For the data below, give again exactly the lines from the one containing "F -2.044 -5.483 -0.716" through the one containing "O 0.071 -6.576 -2.322", both ends included, and no others.

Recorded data
◇ ◇ ◇

Relaxed structures from a DFT study of La on Y's site in YOF (R-3m)

They can include metastable forms and reference structures, such as a clean host or a free molecule. Learned potentials proposed many of the starting structures, and made any amorphous part.

A periodic cell (F44LaO44Y43, charge -2), relaxed in r2SCAN:
132
Lattice="-1.8981 -1.0959 12.5995 -11.3886 2.1917 -6.2998 3.7962 -10.9587 -6.2998" pbc="T T T"
O -7.596 -8.893 -10.451
O -5.507 -7.673 -8.565
O -7.59 -4.25 -8.558
La -7.592 -8.662 -8.065
Y -5.779 -5.506 -8.114
Y -3.74 -8.783 -8.044
F -1.881 -9.88 -6.989
F -3.753 -6.561 -6.953
F -9.497 -3.271 -6.971
F -7.593 -6.464 -6.857
F -3.783 -8.761 -5.609
F -0.02 -8.762 -5.632
F -9.516 -5.472 -5.59
F -5.672 -5.467 -5.59
F -1.899 -5.45 -5.606
F -7.58 -2.189 -5.616
F -9.46 1.067 -5.646
F -7.59 -8.756 -5.52
Y -5.688 -9.862 -4.564
Y -1.884 -9.863 -4.571
Y -3.801 -6.57 -4.574
Y -0.031 -6.552 -4.567
Y -9.49 -3.3 -4.578
Y -5.693 -3.291 -4.582
Y -7.598 0.017 -4.575
Y 1.979 -9.791 -4.514
Y -7.59 -6.562 -4.537
O 1.8 -7.592 -4.075
O -5.687 -7.665 -3.993
O -1.914 -7.67 -4.008
O -7.593 -4.379 -4.003
O -3.79 -4.373 -4.002
O -9.472 -1.117 -4.029
O -5.683 -1.096 -4.021
O -5.693 -9.858 -2.291
O -1.922 -9.857 -2.296
O 1.709 -9.866 -2.261
O -7.591 -6.569 -2.276
O -3.795 -6.57 -2.285
O -0.009 -6.564 -2.288
O -9.495 -3.291 -2.295
O -5.699 -3.29 -2.3
O -1.9 -3.283 -2.282
O -11.39 -0.087 -2.321
O -7.581 -0.019 -2.309
O -3.794 -0.001 -2.293
Y 1.983 -7.695 -1.811
Y -9.491 -1.1 -1.752
Y -9.496 -7.667 -1.737
Y -5.688 -7.67 -1.717
Y -1.878 -7.664 -1.736
Y -7.601 -4.375 -1.72
Y -3.795 -4.383 -1.738
Y 0.009 -4.397 -1.735
Y -5.695 -1.103 -1.75
Y -1.898 -1.091 -1.715
F -7.59 -8.763 -0.694
F -3.79 -8.768 -0.688
F -0.05 -8.754 -0.651
F -9.496 -5.467 -0.698
F -5.69 -5.467 -0.699
F -1.905 -5.479 -0.681
F -7.597 -2.184 -0.703
F -3.819 -2.198 -0.706
F -0.004 -2.201 -0.693
F -9.422 1.052 -0.655
F -9.492 -7.651 0.593
F -0.015 -10.957 0.701
F -5.674 -7.666 0.667
F -1.918 -7.659 0.696
F -7.589 -4.352 0.657
F -3.787 -4.375 0.664
F -0.012 -4.41 0.677
F -9.496 -1.102 0.681
F -5.712 -1.098 0.66
F -1.936 -1.125 0.651
Y -3.813 -8.769 1.734
Y -0.005 -8.757 1.721
Y -5.665 -5.454 1.728
Y -1.906 -5.484 1.745
Y -11.376 -2.201 1.738
Y -7.603 -2.2 1.727
Y -3.795 -2.169 1.73
Y -0.003 -2.242 1.712
Y -7.677 -8.697 1.782
Y -9.493 -5.566 1.788
O -7.496 -6.494 2.219
O -5.673 -9.873 2.273
O -1.898 -9.861 2.293
O 1.889 -9.857 2.296
O -3.788 -6.578 2.294
O -0.01 -6.571 2.301
O -9.489 -3.268 2.284
O -5.697 -3.268 2.278
O -1.923 -3.304 2.282
O -11.384 0.001 2.298
O -7.597 0.002 2.282
O -3.821 -0.008 2.275
O -3.77 -8.763 4.01
O -0.002 -8.76 4.009
O -5.686 -5.468 4.006
O -1.905 -5.48 4.019
O -11.396 -2.175 4.018
O -7.576 -2.179 4.001
O -3.807 -2.209 4.003
Y -1.884 -9.86 4.573
Y -3.821 -6.572 4.567
Y -0.003 -6.57 4.58
Y -9.487 -3.25 4.563
Y -5.701 -3.306 4.555
Y -1.904 -3.292 4.559
Y -11.39 0.009 4.58
Y -7.594 0.004 4.554
Y -3.854 -0.017 4.559
F -0.002 -10.956 5.606
F -1.905 -7.662 5.612
F -7.574 -4.365 5.626
F -3.794 -4.379 5.627
F 0 -4.387 5.622
F -9.466 -1.079 5.608
F -5.711 -1.108 5.625
F -1.965 -1.141 5.654
F -0.01 -6.548 6.971
F -5.679 -3.283 6.993
F -1.894 -3.297 6.998
F -7.574 0.001 6.974
Y -3.79 -4.373 8.044
Y -5.692 -1.09 8.037
Y -1.897 -1.098 8.04
O -1.899 -5.458 8.6
O -3.794 -2.187 8.6
O -1.899 -1.095 10.312

A periodic cell (F44LaO44Y43, charge -1, atomic moments summing to 0.6 μB), relaxed in r2SCAN:
132
Lattice="-1.8981 -1.0959 12.5995 -11.3886 2.1917 -6.2998 3.7962 -10.9587 -6.2998" pbc="T T T"
O -7.593 -8.844 -10.423
O -5.544 -7.659 -8.592
O -7.59 -4.309 -8.583
Y -5.726 -5.483 -8.081
Y -3.748 -8.781 -8.044
La -7.593 -8.705 -8.043
F -1.884 -9.874 -6.988
F -3.764 -6.565 -6.965
F -9.491 -3.283 -6.982
F -7.592 -6.475 -6.89
F -3.783 -8.761 -5.609
F -0.009 -8.764 -5.624
F -9.511 -5.475 -5.598
F -5.672 -5.472 -5.6
F -1.894 -5.465 -5.61
F -7.582 -2.198 -5.619
F -9.466 1.076 -5.636
F -7.591 -8.763 -5.52
Y -5.689 -9.867 -4.555
Y -1.893 -9.864 -4.571
Y -3.795 -6.571 -4.569
Y -0.016 -6.564 -4.569
Y -9.49 -3.3 -4.574
Y -5.687 -3.294 -4.575
Y -7.589 0.003 -4.576
Y 1.927 -9.826 -4.55
Y -7.589 -6.565 -4.537
O -5.684 -7.667 -3.997
O -1.904 -7.671 -4.008
O 1.847 -7.624 -4.048
O -7.59 -4.381 -4.005
O -3.788 -4.379 -4.004
O -9.474 -1.114 -4.027
O -5.684 -1.102 -4.018
O -5.692 -9.863 -2.288
O -1.917 -9.861 -2.296
O 1.748 -9.851 -2.29
O -7.591 -6.574 -2.278
O -3.794 -6.574 -2.287
O -0.004 -6.569 -2.29
O -9.489 -3.294 -2.297
O -5.696 -3.291 -2.298
O -1.898 -3.286 -2.286
O -11.389 -0.085 -2.318
O -7.579 -0.017 -2.308
O -3.794 -0.002 -2.294
Y 1.933 -7.675 -1.779
Y -9.494 -7.669 -1.735
Y -5.689 -7.672 -1.726
Y -1.888 -7.668 -1.737
Y -7.593 -4.381 -1.727
Y -3.794 -4.385 -1.738
Y 0.004 -4.392 -1.737
Y -9.485 -1.109 -1.747
Y -5.69 -1.104 -1.746
Y -1.902 -1.097 -1.724
F -7.59 -8.767 -0.69
F -3.793 -8.768 -0.689
F -0.033 -8.756 -0.664
F -9.493 -5.473 -0.693
F -5.69 -5.475 -0.695
F -1.901 -5.481 -0.685
F -7.593 -2.191 -0.699
F -3.809 -2.2 -0.699
F -0.002 -2.2 -0.692
F -9.421 1.055 -0.656
F -9.492 -7.657 0.636
F -0.013 -10.956 0.696
F -5.684 -7.67 0.673
F -1.91 -7.666 0.69
F -7.591 -4.368 0.667
F -3.794 -4.384 0.671
F -0.004 -4.403 0.677
F -9.494 -1.105 0.685
F -5.709 -1.1 0.668
F -1.925 -1.114 0.663
Y -3.802 -8.77 1.729
Y -0.003 -8.763 1.728
Y -7.621 -8.731 1.747
Y -5.68 -5.468 1.726
Y -1.904 -5.486 1.736
Y -11.382 -2.199 1.734
Y -7.599 -2.198 1.728
Y -3.799 -2.183 1.727
Y -0.001 -2.231 1.712
Y -9.491 -5.513 1.755
O -7.541 -6.528 2.247
O -5.676 -9.874 2.27
O -1.898 -9.864 2.291
O 1.89 -9.859 2.298
O -3.793 -6.579 2.29
O -0.008 -6.574 2.297
O -9.49 -3.279 2.284
O -5.698 -3.281 2.28
O -1.917 -3.302 2.279
O -11.387 -0.006 2.298
O -7.594 -0.001 2.287
O -3.816 -0.009 2.273
O -3.776 -8.766 4.006
O -0.002 -8.764 4.01
O -5.689 -5.474 4.004
O -1.904 -5.485 4.012
O -11.392 -2.187 4.013
O -7.583 -2.187 4.001
O -3.807 -2.205 3.998
Y -1.887 -9.865 4.566
Y -3.809 -6.576 4.563
Y -0.001 -6.574 4.571
Y -9.487 -3.269 4.561
Y -5.699 -3.299 4.557
Y -1.906 -3.3 4.559
Y -11.388 0.001 4.572
Y -7.595 -0.003 4.561
Y -3.843 -0.013 4.559
F -0.002 -10.958 5.611
F -1.902 -7.669 5.612
F -7.581 -4.378 5.616
F -3.797 -4.385 5.619
F -0.001 -4.395 5.62
F -9.476 -1.093 5.607
F -5.706 -1.107 5.618
F -1.965 -1.138 5.649
F -0.005 -6.564 6.977
F -5.684 -3.289 6.986
F -1.896 -3.3 6.995
F -7.578 -0.003 6.975
Y -3.793 -4.381 8.038
Y -5.692 -1.096 8.035
Y -1.902 -1.1 8.048
O -1.899 -5.47 8.597
O -3.795 -2.193 8.597
O -1.9 -1.099 10.315

A periodic cell (F44LaO44Y43, charge +3, atomic moments summing to 0.9 μB), relaxed in r2SCAN:
132
Lattice="-1.8981 -1.0959 12.5995 -11.3886 2.1917 -6.2998 3.7962 -10.9587 -6.2998" pbc="T T T"
O -8.089 -8.495 -9.931
O -5.63 -7.694 -8.647
O -7.571 -4.363 -8.595
Y -3.7 -8.788 -8.053
Y -5.661 -5.456 -8.036
La -7.359 -8.909 -7.687
F -1.904 -9.877 -6.999
F -7.691 -6.573 -7.002
F -3.795 -6.596 -7.009
F -9.482 -3.272 -6.978
F -0.109 -8.707 -5.699
F -3.764 -8.748 -5.583
F -9.529 -5.471 -5.621
F -5.717 -5.523 -5.641
F -1.903 -5.487 -5.627
F -7.564 -2.215 -5.622
F -7.561 -8.793 -5.379
F -9.878 1.305 -5.252
Y 1.66 -9.726 -4.906
Y -3.793 -6.574 -4.572
Y -0.039 -6.519 -4.571
Y -5.685 -3.296 -4.559
Y -5.659 -9.893 -4.461
Y -1.959 -9.852 -4.546
Y -7.57 -6.56 -4.511
Y -9.464 -3.34 -4.542
Y -7.571 -0.039 -4.539
O -5.667 -7.672 -3.982
O -1.88 -7.668 -3.992
O 1.851 -7.709 -3.984
O -7.571 -4.4 -3.987
O -3.799 -4.391 -4.017
O -9.477 -1.16 -4.021
O -5.697 -1.112 -3.997
O 2.334 -10.115 -2.788
O -5.692 -9.876 -2.25
O -7.577 -6.584 -2.268
O -3.774 -6.575 -2.293
O 0.003 -6.53 -2.275
O -9.462 -3.336 -2.262
O -5.68 -3.289 -2.273
O -1.908 -3.28 -2.296
O -11.347 -0.061 -2.332
O -7.587 -0.021 -2.307
O -3.804 -0.007 -2.298
O -1.935 -9.874 -2.248
Y -1.901 -7.649 -1.754
Y -0.021 -4.35 -1.751
Y -1.916 -1.118 -1.751
Y -9.464 -7.67 -1.743
Y -5.665 -7.664 -1.732
Y 1.92 -7.483 -1.712
Y -7.559 -4.398 -1.701
Y -3.792 -4.389 -1.734
Y -9.431 -1.19 -1.724
Y -5.682 -1.108 -1.72
F 0.394 -8.991 -1.038
F -7.557 -8.795 -0.663
F -3.797 -8.744 -0.666
F -5.677 -5.49 -0.682
F -1.918 -5.472 -0.676
F -7.571 -2.191 -0.663
F 0.026 -2.216 -0.659
F -9.488 -5.55 -0.634
F -3.755 -2.16 -0.644
F -9.279 0.97 -0.559
F -1.731 -7.756 0.581
F -0.038 -10.932 0.678
F -9.506 -7.822 0.735
F -5.68 -7.645 0.696
F -7.588 -4.382 0.691
F -3.812 -4.36 0.692
F 0.003 -4.423 0.686
F -9.503 -1.136 0.723
F -5.674 -1.075 0.721
F -1.797 -1.019 0.735
Y -3.752 -8.779 1.693
Y -7.43 -8.656 1.694
Y -9.478 -5.46 1.733
Y -1.893 -5.518 1.72
Y -5.662 -5.446 1.722
Y -0.02 -2.401 1.708
Y -11.384 -2.195 1.737
Y -3.809 -2.203 1.735
Y 0.034 -8.778 1.769
Y -7.603 -2.195 1.755
O -5.641 -9.87 2.246
O -3.759 -6.599 2.247
O -1.893 -9.865 2.274
O 1.909 -9.865 2.307
O 0.002 -6.579 2.313
O -7.581 -6.543 2.285
O -9.486 -3.304 2.305
O -5.703 -3.275 2.307
O -1.923 -3.323 2.284
O -11.4 -0.016 2.328
O -7.588 -0.014 2.331
O -3.788 0.064 2.327
O -3.782 -8.764 3.978
O 0.013 -8.771 4.002
O -5.674 -5.494 3.989
O -1.9 -5.485 4.003
O -11.389 -2.201 4.009
O -3.804 -2.226 3.997
O -7.623 -2.18 4.058
Y -1.915 -9.85 4.493
Y -3.783 -6.586 4.553
Y -0.001 -6.588 4.578
Y -9.492 -3.265 4.584
Y -5.716 -3.324 4.575
Y -1.917 -3.341 4.57
Y -3.948 -0.116 4.599
Y -11.418 -0.004 4.556
Y -7.621 -0.002 4.616
F -0.046 -10.936 5.507
F -1.888 -7.659 5.599
F -7.57 -4.419 5.606
F -3.797 -4.39 5.61
F 0.004 -4.396 5.609
F -5.693 -1.135 5.606
F -1.957 -1.007 5.6
F -9.647 -1.028 5.728
F 0.001 -6.599 7.013
F -5.7 -3.291 6.985
F -1.891 -3.242 6.955
F -7.571 -0.039 6.971
Y -3.815 -4.383 8.016
Y -5.707 -1.115 8.045
Y -1.932 -1.111 8.084
O -1.916 -5.457 8.576
O -3.807 -2.197 8.593
O -1.917 -1.102 10.33

A periodic cell (F22LaO22Y21, charge +3, net moment 1 μB), relaxed in HSE06:
66
Lattice="7.5924 -6.5752 0 -7.5924 -2.1917 6.2998 -1.8981 -7.6711 -6.2998" pbc="T T T"
F -0.393 -8.551 -5.178
Y 3.537 -12.985 -4.929
Y 1.865 -9.805 -4.536
O 1.929 -14.167 -3.975
O 0.019 -11.024 -4.033
O 3.735 -10.973 -3.998
O -2.433 -7.373 -3.622
O -3.32 -6.842 -2.816
O 0.037 -6.596 -2.352
O -0.035 -13.207 -2.266
O -5.697 -9.886 -2.324
O -1.846 -9.944 -2.329
O 1.897 -9.795 -2.292
O 5.714 -9.837 -2.31
Y 0.061 -11.047 -1.778
Y 5.748 -7.669 -1.769
Y 1.968 -7.624 -1.753
Y 0.001 -4.369 -1.766
Y -3.826 -10.972 -1.724
Y 3.819 -10.738 -1.718
Y -5.843 -7.794 -1.725
La -1.647 -7.832 -1.382
F 2.289 -12.267 -1.135
F -1.919 -12.107 -0.666
F -7.55 -8.839 -0.658
F -3.859 -8.675 -0.704
F 3.864 -8.704 -0.681
F -2.044 -5.483 -0.716
F 1.86 -5.495 -0.722
F 0.058 -2.237 -0.662
F -5.858 -11.9 -0.567
F 0.21 -8.882 -0.52
F 0.155 -11.141 0.55
F 3.693 -4.311 0.555
F -1.916 -14.396 0.731
F -3.777 -10.942 0.673
F -5.744 -7.576 0.651
F 1.964 -7.629 0.737
F 5.827 -7.58 0.734
F -0.061 -4.446 0.677
F -3.885 -4.326 0.661
F -1.862 -7.68 0.918
Y -1.886 -12.061 1.716
Y -7.437 -8.634 1.702
Y 1.857 -5.521 1.744
Y -0.023 -2.418 1.699
Y -3.759 -8.79 1.762
Y 0.063 -8.761 1.839
Y 3.798 -8.753 1.752
Y -1.957 -5.472 1.788
Y -5.684 -5.448 1.758
O -1.823 -9.908 2.264
O 1.906 -9.851 2.328
O -5.654 -9.816 2.257
O -3.827 -6.578 2.268
O -0.025 -6.554 2.334
O -7.601 -6.544 2.308
O -1.933 -3.302 2.292
O -3.757 -8.775 3.977
O -5.711 -5.475 3.979
O -1.977 -5.442 4.035
O 0.013 -8.753 4.052
Y -3.861 -6.573 4.488
Y -5.711 -3.304 4.543
Y -0.046 -6.554 4.558
F -1.955 -7.641 5.493

A periodic cell (F22LaO22Y21, charge +2), relaxed in HSE06:
66
Lattice="7.5924 -6.5752 0 -7.5924 -2.1917 6.2998 -1.8981 -7.6711 -6.2998" pbc="T T T"
F -0.374 -8.551 -5.276
Y 3.595 -13.03 -4.855
Y -1.948 -10.008 -4.559
Y 1.871 -9.818 -4.546
O 0.009 -10.986 -4.031
O 3.751 -10.945 -4.036
O 1.918 -7.647 -4.031
O -2.413 -7.388 -3.64
O -3.421 -6.782 -2.7
O -0.006 -13.187 -2.286
O -1.857 -9.959 -2.308
O -5.692 -9.883 -2.338
O 5.716 -9.851 -2.319
O 1.915 -9.839 -2.299
O 0.071 -6.576 -2.322
Y 0.056 -11.032 -1.771
Y 3.846 -10.839 -1.779
Y -5.766 -7.771 -1.784
Y 5.733 -7.68 -1.764
Y -3.822 -10.973 -1.72
Y 1.962 -7.659 -1.744
Y 0.015 -4.36 -1.747
La -1.716 -7.78 -1.44
F 2.242 -12.251 -1.022
F -1.904 -12.103 -0.669
F -7.529 -8.809 -0.697
F 3.847 -8.76 -0.708
F -3.877 -8.717 -0.659
F 1.879 -5.48 -0.699
F -1.97 -5.437 -0.653
F 0.048 -2.223 -0.678
F -5.838 -11.918 -0.588
F 0.171 -8.877 -0.565
F 0.136 -11.109 0.577
F 3.721 -4.316 0.589
F -1.888 -14.361 0.686
F -3.779 -10.942 0.668
F -5.747 -7.605 0.692
F 1.935 -7.649 0.702
F 5.772 -7.627 0.677
F -3.868 -4.351 0.677
F -0.038 -4.397 0.706
F -1.876 -7.678 0.902
Y -1.885 -12.057 1.707
Y 3.788 -8.766 1.723
Y -7.495 -8.645 1.737
Y 1.859 -5.496 1.728
Y -3.783 -8.787 1.762
Y 0.045 -8.762 1.812
Y -5.68 -5.46 1.752
Y -1.941 -5.469 1.786
O -1.841 -9.903 2.268
O 1.895 -9.85 2.321
O -3.818 -6.58 2.287
O -0.013 -6.556 2.323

◇ ◇ ◇

● **Answer to the problem**
F -2.044 -5.483 -0.716
F 1.86 -5.495 -0.722
F 0.058 -2.237 -0.662
F -5.858 -11.9 -0.567
F 0.21 -8.882 -0.52
F 0.155 -11.141 0.55
F 3.693 -4.311 0.555
F -1.916 -14.396 0.731
F -3.777 -10.942 0.673
F -5.744 -7.576 0.651
F 1.964 -7.629 0.737
F 5.827 -7.58 0.734
F -0.061 -4.446 0.677
F -3.885 -4.326 0.661
F -1.862 -7.68 0.918
Y -1.886 -12.061 1.716
Y -7.437 -8.634 1.702
Y 1.857 -5.521 1.744
Y -0.023 -2.418 1.699
Y -3.759 -8.79 1.762
Y 0.063 -8.761 1.839
Y 3.798 -8.753 1.752
Y -1.957 -5.472 1.788
Y -5.684 -5.448 1.758
O -1.823 -9.908 2.264
O 1.906 -9.851 2.328
O -5.654 -9.816 2.257
O -3.827 -6.578 2.268
O -0.025 -6.554 2.334
O -7.601 -6.544 2.308
O -1.933 -3.302 2.292
O -3.757 -8.775 3.977
O -5.711 -5.475 3.979
O -1.977 -5.442 4.035
O 0.013 -8.753 4.052
Y -3.861 -6.573 4.488
Y -5.711 -3.304 4.543
Y -0.046 -6.554 4.558
F -1.955 -7.641 5.493

A periodic cell (F22LaO22Y21, charge +2), relaxed in HSE06:
66
Lattice="7.5924 -6.5752 0 -7.5924 -2.1917 6.2998 -1.8981 -7.6711 -6.2998" pbc="T T T"
F -0.374 -8.551 -5.276
Y 3.595 -13.03 -4.855
Y -1.948 -10.008 -4.559
Y 1.871 -9.818 -4.546
O 0.009 -10.986 -4.031
O 3.751 -10.945 -4.036
O 1.918 -7.647 -4.031
O -2.413 -7.388 -3.64
O -3.421 -6.782 -2.7
O -0.006 -13.187 -2.286
O -1.857 -9.959 -2.308
O -5.692 -9.883 -2.338
O 5.716 -9.851 -2.319
O 1.915 -9.839 -2.299
O 0.071 -6.576 -2.322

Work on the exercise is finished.